Letter: Institutional memory

In reading the paper last week, I was surprised by the tone of Waterpenny Farm’s attack on farmers who view any farmer who says that the requirement to fence off streams would end farming is somehow doing something wrong. Farming in Rappahannock is situational.

Farming in Rappahannock depends on the soil types and the amount of water that flows through one’s property. My farm did not have the water flow necessary to carry my cattle this year, and thus I had to sell most of my cows.

The soils in Rappahannock are generally not comparable to the soils in the neighboring counties of Fauquier and Culpeper.

Because one farmer can make it on a certain piece of ground does not mean that same practice can be carried on at another location. Economies of scale also apply as to what one can farm on 20 acres of bottom land versus what can be farmed on 500 acres of different topography, soils etc.

Also it has been shown, to my satisfaction at least, that the recharge rate of streams and springs has been rapidly reduced in my lifetime. Whether the water flow will come back or not is questionable. Anyone who draws out of the aquifer is affecting the level of the aquifer.

Water is life, and without water we are doomed.
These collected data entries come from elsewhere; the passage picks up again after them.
Task: estimate the r²SCAN+rVV10 result for barium orthothiophosphate [P21/c].
Answer: rate of change of the band gap with pressure -91.6 meV/GPa, calculated ∂Eg/∂(ln V) 3.33 eV, calculated direct-gap volume deformation potential aV 3.33 eV and B 36.3 GPa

Simulation summary

- ordered Ge<sub>0.75</sub>Si<sub>0.25</sub>C in P-6m2, neutral Si on the Ge site (site 2 of 2), 32 atoms/cell: r2SCAN+D3(BJ) calculated largest gap near E<sub>F</sub> 1.760 eV, calculated energy separation between the highest filled and lowest empty states 1.760 eV
- CdHg<sub>2</sub>ZnTe<sub>4</sub> in P-4m2, neutral Cd on the Zn site, 32 atoms/cell: r2SCAN+rVV10 calculated largest gap near E<sub>F</sub> 0.405 eV, calculated energy separation between the highest filled and lowest empty states 0.405 eV
- V<sub>2</sub>MoSi in P4<sub>2</sub>/mmc, neutral Si vacancy, 32-atom host supercell, chemical potentials taken from the elemental phases: GGA-PBEsol ΔE<sub>f</sub> 5.42 eV
- TaRu<sub>2</sub>Ge in I4/mmm: r2SCAN meta-GGA average volume per atom 14.7 Å³/atom
- RhCoZnSn in F-43m: PBEsol+DMFT calculated band gap 0.00 eV
- LaRhNiSnAs in P4/nmm, neutral As-on-Rh antisite, 30-atom cell, from the pure elements: GGA-PBEsol ΔE<sub>f</sub> 0.73 eV
- HfCrAl<sub>6</sub> in P4/mmm: LAK electronic DOS in a window of about ±0.4 eV centered on the Fermi energy 0.298 states/eV per atom, degree of spin polarisation around E<sub>F</sub> -23.12 %, maximum site-projected spin moment 3.022 μB
- Al<sub>6</sub>PAs<sub>5</sub> in C2: GGA-PBEsol conduction-band effective mass 0.30 m₀
- Sc<sub>2</sub>Mo<sub>2</sub>C<sub>3</sub> in C2/m: r2SCAN meta-GGA shortest interatomic distance d<sub>min</sub> 2.041 angstrom
- RbO4I in I41/a, (001) surface, 6.5 Å film: SCAN VBM depth below vacuum 8.01 eV
- ZrTiSiGe in Pm, (010) surface, film thickness 12.9 Å: GGA-PBEsol work function 3.78 eV
- Sc<sub>5</sub>InAl<sub>2</sub> in I4/mcm, neutral Sc vacancy (12-fold site), 32-atom host supercell, chemical potentials taken from the elemental phases: WC (remark: doubtful: it includes the strain energy of another functional's geometry) ΔE<sub>f</sub> 2.26 eV
- TiNbMnRu in F-43m, (110) surface, film thickness 4.3 Å: PET-OMat-S (machine-learned potential) surface energy γ 2.32 J/m²
- Ca2Ag2Te2ICl in C2/m: r2SCAN+D3(BJ) (remark: doubtful: the cell and its end members may not have kept one structure) ΔH<sub>mix</sub> relative to CaAgTeI (R-3m) and CaAgTeCl (R-3m) 10.01 meV/atom
- Ta<sub>2</sub>NbRu<sub>4</sub>Co<sub>5</sub> in Pm, neutral Ru vacancy (next to 6 Co, 1 Nb, 2 Ru and 3 Ta), 24-atom host supercell, chemical potentials taken from the elemental phases: HSE06 hybrid DFT (remark: doubtful: it includes the strain energy of another functional's geometry) ΔE<sub>f</sub> 2.68 eV
- SrAu<sub>3</sub>Ge in C2/m, neutral Ge vacancy, 30 atoms/cell: GGA-PBEsol electronic DOS in a window of about ±0.4 eV centered on the Fermi energy 0.367 states/eV per atom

Computed values

We ran TM on Ga5InP4Sb2 (space group #25) and found that its electron effective mass is 0.09 m_e.

When KMgCuO2 (space group P2/c) is calculated with GGA-PBEsol, the electron effective mass is 0.92 m_e.

When CuCNS (space group #186) (under +1.12% shear between [0001] and [11-20]) is calculated with PBEsol+D3(BJ), the electron effective mass is 0.84 m_e.

We ran mBJ on YLuTi2O7 (space group #5) (remark: doubtful) and found that its electron effective mass is 4.16 m_e.

We ran r2SCAN+D4 on Cd3Be5S4Se4 (space group #156) (under 8 GPa pressure) and found that its electron effective mass is 0.33 m_e.

When SrS3 (strontium trisulfide) (space group #41) (under biaxial strain of +1.2% in the (001) plane) is calculated with GGA-PBEsol (remark: doubtful: two programs disagree under PBEsol), the electron effective mass is 0.68 m_e.

We ran HSE06+D3(BJ) on Sn4TeS7 (space group P3m1) (-1.5% biaxial strain in the (0001) plane) and found that its electron effective mass is 0.42 m_e.

When delafossite copper indium oxide (space group #166) (under +3.38% shear between [0001] and [11-20]) is calculated with vdW-DF-cx, the electron effective mass is 0.49 m_e.

When r-BN (space group R3m) (at 1.5 GPa) is calculated with BEEF-vdW, the electron effective mass is 0.55 m_e.

When wurtzite cadmium telluride (space group #186) is calculated with GLLB-SC, the electron effective mass is 0.08 m_e. In experiments on CdTe (zincblende, F-43m), the electron mass is 0.1 m_e.

When CaCN2 (calcium cyanamide) (space group #194) is calculated with EV93, the electron effective mass is 0.77 m_e.

We ran r2SCAN+D3(BJ) on WS3 (tungsten trisulphide) (space group #60) and found that its electron effective mass is 0.40 m_e.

We need to be as concerned about quantity of water as well as quality of our water supplies.

Right now the cattle only use surface water and this has very little affect on the aquifer, which supplies drinking water to the people in the county.
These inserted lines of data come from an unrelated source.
K2NiF4-type Ca2SiO4 by r2SCAN+rVV10 -> volume 10 Å³ per atom [experimental value: Ca2SiO4 (P21/c): volume = 12.33 Å³/atom (diffraction)]
Tl2Mn2O7 (Fd-3m, cubic) by r2SCAN -> net magnetic moment 0.5 μB per atom [experimental value: saturation moment per atom = 0.498 μB (pyrochlore)]
Cu2MoO4 (C2/c, monoclinic) by r2SCAN+rVV10 -> bulk modulus 76 GPa
NdSe2 (P21/c, monoclinic) by r2SCAN+rVV10 -> density 6.76 g/cm³, energy above competing phases -3 meV/atom
AgZnGaS3 (I-42d, tetragonal) by evGW0 -> computed band gap 2.7 eV
Ca5Al2Bi6 (Pbam) by r2SCAN+rVV10, for its lowest face -> surface energy 0.53 J/m², work function 3.77 eV
SrZr63 (Im-3m, cubic) by r2SCAN -> volume 23 Å³ per atom
Li3Rh2Ga3 (R3m) by PET-OMat, on slabs that it relaxed and DFT didn't -> mean surface energy of the equilibrium shape, from slabs that a learned potential alone relaxed 0.87 J/m², share of the equilibrium shape on its main form of face, from slabs that a learned potential alone relaxed 42 %, flatness of the equilibrium shape, from slabs that a learned potential alone relaxed 1.12, elongation of the equilibrium shape, from slabs that a learned potential alone relaxed 1, sphericity of the equilibrium shape, from slabs that a learned potential alone relaxed 0.91
Sc5SbTe5 (C2/m), (010) surface by r2SCAN -> surface energy 0.4 J/m²
Sn3Se4 (R-3m, rhombohedral) by r2SCAN -> bulk modulus 28 GPa
YMnB (P4/nmm, tetragonal) by r2SCAN (remark: the magnetic order is undecided) -> largest atomic moment 2.11 μB, magnetisation 0.48 T, size of the spin polarisation at Fermi level 11 %, lead of parallel spins over the best other order 4 meV per magnetic atom
Zn16VW7O32 (C2, monoclinic) by r2SCANh -> computed band gap 0.0 eV
InAl3P4 (P-43m, cubic), start: r²SCAN by GW (G0W0 from r2SCAN) -> computed band gap 2.7 eV
Sc6SiS5 (C2/m), (131) surface by r2SCAN -> surface energy 0.7 J/m²
Cu2HgGeSe2S2 (C2, monoclinic) by r2SCAN -> formation energy -0.3 eV per atom
Ga4ZrO8 (C2/m) by HSE06 -> computed least direct gap 4.71 eV, computed band gap with spin-orbit coupling 4.69 eV, density 5.40 g/cm³, energy above competing phases 31 meV/atom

DFT results

BaSrCdHg3 (space group R3m) / AM05 (remark: doubtful: it includes the strain energy of another functional's geometry) / mixing enthalpy with respect to F-43m BaSrHg4 and F-43m BaSrCd4 -12.15 meV per atom
ordered Ba0.5Sr0.5CdHg (space group No. 44) / r2SCAN+rVV10 (remark: doubtful: it includes the strain energy of another functional's geometry) / mixing enthalpy with respect to F-43m BaSrHg4 and F-43m BaSrCd4 -16.44 meV per atom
[HSE06] Ca₂PbO₄ (space group Pbam, orthorhombic): formation energy = -2.1 eV per atom
[r²SCAN] Y₃S₄ (space group I4/mmm, tetragonal): atomic volume = 24 Å³/atom
[r²SCAN+rVV10] KZnAs (space group P4/nmm, tetragonal), elements: metals: lowest E_f (antisite pair) = 3.41 eV
[r²SCAN] Hf₅Sb₃ (space group I4/mcm, tetragonal): atomic volume = 22 Å³/atom
[r²SCAN] Ca₃MgO₄ (space group I-43m, cubic): atomic volume = 13 Å³/atom
[r²SCAN] Ni₂Pt₂As₅ (space group P-6m2, hexagonal), (0001) surface plane: r2SCAN molecular adsorption energy of H₂S = -0.16 eV
[r²SCAN, against HSE06's band edges] Al₄Si₃O₁₂ (space group I-42d, tetragonal), point defect Cuᵢ: defect donor level below the conduction band edge = 1.09 eV, ionization energy of the deepest defect level, measured from the nearer band edge = 2.24 eV
[r²SCAN] WNi₉Pt₂ (space group C2/m, monoclinic): formation energy = -0.1 eV per atom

If everyone gave water to cattle from wells, as I believe Waterpenny suggests, it would take over 200,000 gallons of water from the aquifer each day. Generally a person uses about 80 to 100 gallons of water a day. It would equate to 2,000 to 2,500 more people taking from the water table per day. If you take water from a well to water cattle or crops, you reduce the amount of water in the aquifer — thus possibly affecting everyone who has a well, certainly in this county.

What happens if the well goes dry or electricity goes off?
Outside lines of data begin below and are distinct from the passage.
hexagonal Zr-Ni-Cu-Al compound ZrNiCuAl in P-6m2, hexagonal was studied in DFT (PBEsol), where its V/N equals 14.6 Å³/atom. Within GAM, tetragonal nickel gallium arsenide (NiGaAs) in P4/nmm, tetragonal is found to have a V/N of 15.7 Å³/atom. Measurements on BaTiO3 (R3m) find a volume of 12.84 Å³/atom (diffraction). rhombohedral barium metatitanate was studied in BEEF-vdW, where its V/N equals 13.6 Å³/atom. Within r2SCAN meta-GGA, tetragonal Ta-Mn-Fe-Ru compound Ta2MnFeRu4 in I4/mmm, tetragonal is found to have a V/N of 14.6 Å³/atom. Sr2SbCl in R-3m was studied in HSE06 hybrid DFT, where its V/N equals 35.2 Å³/atom. monoclinic Y-Zn-In compound YZnIn2 in C2/m, monoclinic was studied in HSE06 hybrid DFT, where its V/N equals 22.6 Å³/atom. Within DFT (PBEsol), orthorhombic Ni-Pd-In-Sn compound NiPd5In2Sn4 in Immm, orthorhombic is found to have a V/N of 19.5 Å³/atom. hexagonal zinc hafnium indium carbide (ZnHf4InC2) in P-6m2, hexagonal was studied in r²SCAN+D3(BJ)-ATM, where its V/N equals 16.8 Å³/atom.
* (121) orthorhombic perovskite lanthanum yttriate surface: r2SCAN surface energy 1.13 J/m²
* ZrCrMn (Pm), (10-2) surface: r2SCAN surface energy 2.02 J/m²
Task: estimate the PBE0@PBE result for AlGaN₂ (Cm, #8) (-1% biaxial strain in the (100) plane).
Answer: calculated band gap 5.06 eV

Simulation summary

formula  space group  method  remark  ΔE_mix vs. I4mm Pd₄SiGe₃ and I4mm Pt₄SiGe₃ [meV/atom]
Pd₃PtSiGe₃  No. 44  DFT-LDA  doubtful: it includes the strain energy of another functional's geometry  -3.842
Computed values

formula  system  method  remark  result
hydrogen–vacancy complex (one H in V_O) in amorphous InGaZnO4 quenched at a rate of 270 K ps⁻¹  averaged over 4 sites with neighbourhood 2 In + 1 Ga  HSE06 hybrid DFT  a learned potential made the glass; not checked against measurements; leaves out levels buried in the valence band; some of its traps are shallow in r2SCAN, and may ionise in a larger cell  filled Kohn-Sham defect level relative to the conduction band minimum (charge -1) -0.67 eV
interstitial H in amorphous In-Ga-Zn oxide (In:Ga:Zn = 1:3:6)  mean over sites  HSE06 (relaxed in HSE06)  a learned potential made the glass; not checked against measurements; leaves out levels buried in the valence band, so may be too shallow; some of its traps are shallow in r2SCAN, and may ionise in a larger cell  filled Kohn-Sham defect level relative to the conduction band minimum (charge -1, as a hydroxyl beside two trapped electrons) -1.14 eV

According to PBE+D3(BJ), As substituting for Se (next to 3 Ti) in ZrTiS2Se2 (space group P3m1) (25% As) has a calculated highest occupied to lowest unoccupied eigenvalue gap of 0.000 eV.
At the DFT-PBE level, a Sb_Ge center (site 2 of 7) in trigonal Ge7Si (space group P3m1, #156) (1 of 28 replaced) shows a calculated highest occupied to lowest unoccupied eigenvalue gap of 0.000 eV.
According to DFT (LDA), an As_S center (site 3 of 3) in trigonal W4S3Se5 (space group P3m1, #156) (x_As = 11.1%) has a calculated highest occupied to lowest unoccupied eigenvalue gap of 0.000 eV.
At the DFT-PBEsol level, As substituting for Sb (site 1 of 3) in SbTe (space group P-3m1) (16.7% As) shows a calculated highest occupied to lowest unoccupied eigenvalue gap of 0.000 eV.
At the GFN1-xTB (tight binding) level, trigonal Ge3Si (space group P3m1, #156) shows a calculated highest occupied to lowest unoccupied eigenvalue gap of 0.165 eV.
At the B3LYP level, a Ga_Si center in rhombohedral Mg2GeSiO6 (space group R3, #146) (1 of 4 replaced) shows a calculated highest occupied to lowest unoccupied eigenvalue gap of 0.000 eV, a total spin magnetic moment of the cell of 1 μB and a maximum atom-resolved spin moment of 0.098 μB.
According to DFT-PBEsol, monoclinic B2AlSb3 (space group Cm, #8) has a calculated highest occupied to lowest unoccupied eigenvalue gap of 0.176 eV and a calculated largest eigenvalue gap in the neighborhood of the Fermi level of 0.202 eV.
At the PBE+D3(BJ) level, a Cl_Se center (site 2 of 4) in trigonal WMoSe4 (space group P-3m1, #164) (1 of 24 replaced) shows a calculated highest occupied to lowest unoccupied eigenvalue gap of 0.000 eV.
According to DFT-HSE06, trigonal GaAlNP (space group P3m1, #156) has a calculated highest occupied to lowest unoccupied eigenvalue gap of 0.102 eV.
At the DFT-HSE06 level, In substituting for Pb in tetragonal PbTiO3 (space group P4mm) (25% In) shows a calculated highest occupied to lowest unoccupied eigenvalue gap of 1.136 eV, a total spin magnetic moment of the cell of 0.999 μB and a maximum atom-resolved spin moment of 0.460 μB.
At the DFT-PBE level, a neutral Sb_P center (site 2 of 3) in trigonal In6P3AsSb2 (space group P3m1, #156) (simulation box of 36 atoms) shows a calculated highest occupied to lowest unoccupied eigenvalue gap of 0.000 eV.
At the DFT (LDA) level, a Fe_Mo center in trigonal WMoS4 (space group P-3m1, #164) (1 of 8 replaced) shows a calculated highest occupied to lowest unoccupied eigenvalue gap of 0.029 eV.
At the RPBE level, a neutral V_Zr center in orthorhombic ZrPtSi (space group Pnma, #62) (simulation box of 24 atoms) shows a calculated highest occupied to lowest unoccupied eigenvalue gap of 0.000 eV.
According to DFT-PBEsol, orthorhombic InGaPAs (space group C222, #21) (-2.4% biaxial strain in the (110) plane, indexed on the ordered cell) has a calculated highest occupied to lowest unoccupied eigenvalue gap of 0.185 eV.
According to B3LYP, a Mo_Sb center in tetragonal BSbO4 (space group I4_1/amd, #141) (x_Mo = 25%) has a calculated highest occupied to lowest unoccupied eigenvalue gap of 1.935 eV, a total spin magnetic moment of the cell of 0.987 μB and a maximum atom-resolved spin moment of 0.833 μB.
At the DFT-PBE level, a neutral Hf_Pt center in trigonal HfSnPtSe6 (space group P3m1, #156) (simulation box of 36 atoms) shows a calculated highest occupied to lowest unoccupied eigenvalue gap of 0.000 eV.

formula	symmetry	system	theory	remark	result
KLaO2	P63/mmc	-	r2SCAN+D3(BJ)-ATM	-	static dielectric constant 16.9
Sr2MgAlIn2	Cm	+1.5% uniaxial strain along [010]	r²SCAN	without LO-TO splitting	highest zone-center phonon frequency 232 cm⁻¹
Ru2Cu	I4/mmm	-	r²SCAN	-	resistivity times mean free path, ρλ (in the basal plane) 5.626 10⁻¹⁶ Ω m²; resistivity times mean free path, ρλ (along c) 12.15 10⁻¹⁶ Ω m²
Ti3SeS	Cmcm	constrained to the Zr3SeS lattice	HSE06	-	calculated band gap 0.00 eV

Farmers on the whole are very careful people. We all need to be aware of the environment and by taking care of the land it will take care of us. True farmers are circumspect in what they do, and try not to hurt or insult their neighbors.

Waterpenny is certainly entitled to their belief. However, there are many sides to this coin, and before one attacks a person or institution publicly, one should be very circumspect.

One acquires institutional memory from living and observing an area for a long time. It always amazes me how new people have the answer to everything, and how dumb and wrong are the people who have lived and survived in the county for generations.